Leonardo da Vinci's painting on this subject is fairly interesting to look at and contains many subtle details that escape the notice of most people, as they simply see the typical religious scene. These details are somewhat disturbing and express somewhat heretical points of view. All references to the painting in this writeup are with the figure of Jesus at the center of the painting as reference, to avoid any confusion.

  • Seated to the right of Jesus, turned away from him, is an unmistakably feminine figure. Commentators explain this away as being the disciple John (who is said to be very young), but note the very feminine bodice and facial features of the figure.
  • This female figure forms a letter "M" with Christ. To some commentators, this would indicate that the female figure is actually Mary Magdalene.
  • A hand that cannot possibly belong to anyone visible at the table cuts across the female figure's neck.
  • The sixth figure from the left of Jesus (the second figure from the left edge of the painting, in profile), looks almost exactly like Jesus himself. He is even dressed identically, the only difference is that the "real" Jesus has his robe draped on his left shoulder.
  • There is a hand holding a dagger, positioned in such a way as to not belong to any of the figures on the table, pointed threateningly at the third person at the right side of Jesus.
  • The first figure on Jesus' left side is raising his finger upwards in an expression that characterized John the Baptist in many of Leonardo's other works (e.g. his 1513-16 painting and his sculpture). From his facial expression it seems as if this figure is urging Jesus to remember John.
  • The fifth figure on Jesus's left, turned away and with a disdainful expression, looks remarkably like Leonardo himself, as though he were expressing his own disdain for Jesus Christ.
  • There does not seem to be any wine on the table, only bread apparently. It may seem like a minor quibble but the fact is both the bread and the wine were a major feature of the Last Supper. Not displaying "the blood of the new and everlasting covenant" that would be "shed for you and for all men so that sins may be forgiven" which is what the wine is supposed to symbolize is an attempt to minimize or nullify that symbolism.

These kinds of inconsistencies point to the fact that Leonardo may have been versed in a secret heretical tradition, perhaps the Mandaean heresy that believed Jesus to be an impostor who usurped the messiahship from John the Baptist.
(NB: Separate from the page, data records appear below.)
    276       0.2978      1.00000
    277       0.4503      1.00000
    278       0.5865      1.00000
    279       0.6018      1.00000
    280       0.7020      1.00000
    281       0.8309      1.00000
    282       1.9495      0.00000
    283       5.6602      0.00000
    284       5.8231      0.00000
    285       5.9481      0.00000
    286       6.1130      0.00000
    287       6.2779      0.00000
```

The mean potential at the atoms differs from the perfect cell's so that +0.420 eV is added to each, and the perfect cell's highest filled level, 1.199 eV, is taken away. The shares are from VASP's projections on the atoms.

| Spin | Band | Level (eV) | Filling | Atoms spanned | Largest shares |
|---|---|---|---|---|---|
| up | 281 | 0.01 | 1.00 | 12.3 | Sn75 22%, Sn70 11%, Sn73 8% |
| up | 282 | 1.29 | 0.00 | 3.3 | Sn77 53%, O18 9%, F62 7% |
| down | 281 | 0.05 | 1.00 | 11.8 | Sn75 19%, Sn77 16%, Sn70 11% |
| down | 282 | 1.17 | 0.00 | 3.4 | Sn73 52%, F62 8%, O16 8% |

E_defect − E_perfect = −733.3606 − (−762.5301) = 29.170 eV.

With the second sampling of k the same atoms gave this.

```
   1 F= -.73332184E+03 E0= -.73332184E+03  d E =-.143787E-34  mag=    -0.0000
```

There the difference is −733.3218 − (−762.5034) = 29.182 eV. The error bar is √(0.012² + 0.011²), which is rounded to 0.02 eV.

Against the pure elements, with E_F = 0, E_f = 29.170 + (−24.338) = 4.83 ± 0.02 eV. It becomes 4.83 + (−1.65) = 3.18 eV when F-rich and 4.83 + (0.00) = 4.83 eV when F-poor. The first start shown for this charge has a formation energy lower by 1.347 eV, and that one counts.

##### Charge −1

VASP printed this energy after each step of the relaxation, in eV, and then these last iterations.

```
   1 F= -.72936288E+03 E0= -.72936288E+03  d E =-.169784E-07  mag=     1.0000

He may well have accepted the commission to produce such a patently Christian work as a means to secretly slip in some subversive doctrines to those who would take the time to look beyond the religious scene into what the painting really depicted. It would have been his joke on the exoteric power that suppressed his esoteric beliefs.

It could be a just mere coincidence if these inconsistencies appear in only one work, but in fact they are also present in one of the two "Virgin of the Rocks" paintings he made (the one made from 1483-1486 and is now at the Louvre), which had been the subject of a long-running legal dispute between Leonardo and the monastery that commissioned the work. Another work that displays the same kind of suspiciously heretical ideas is his "Adoration of the Magi" (1481-1482).

These strange facts about Leonardo's paintings are among the subject matter of Lynn Picknett and Clive Prince's book The Templar Revelation, which gives a somewhat different account of the Prieure de Sion from that presented in Holy Blood, Holy Grail.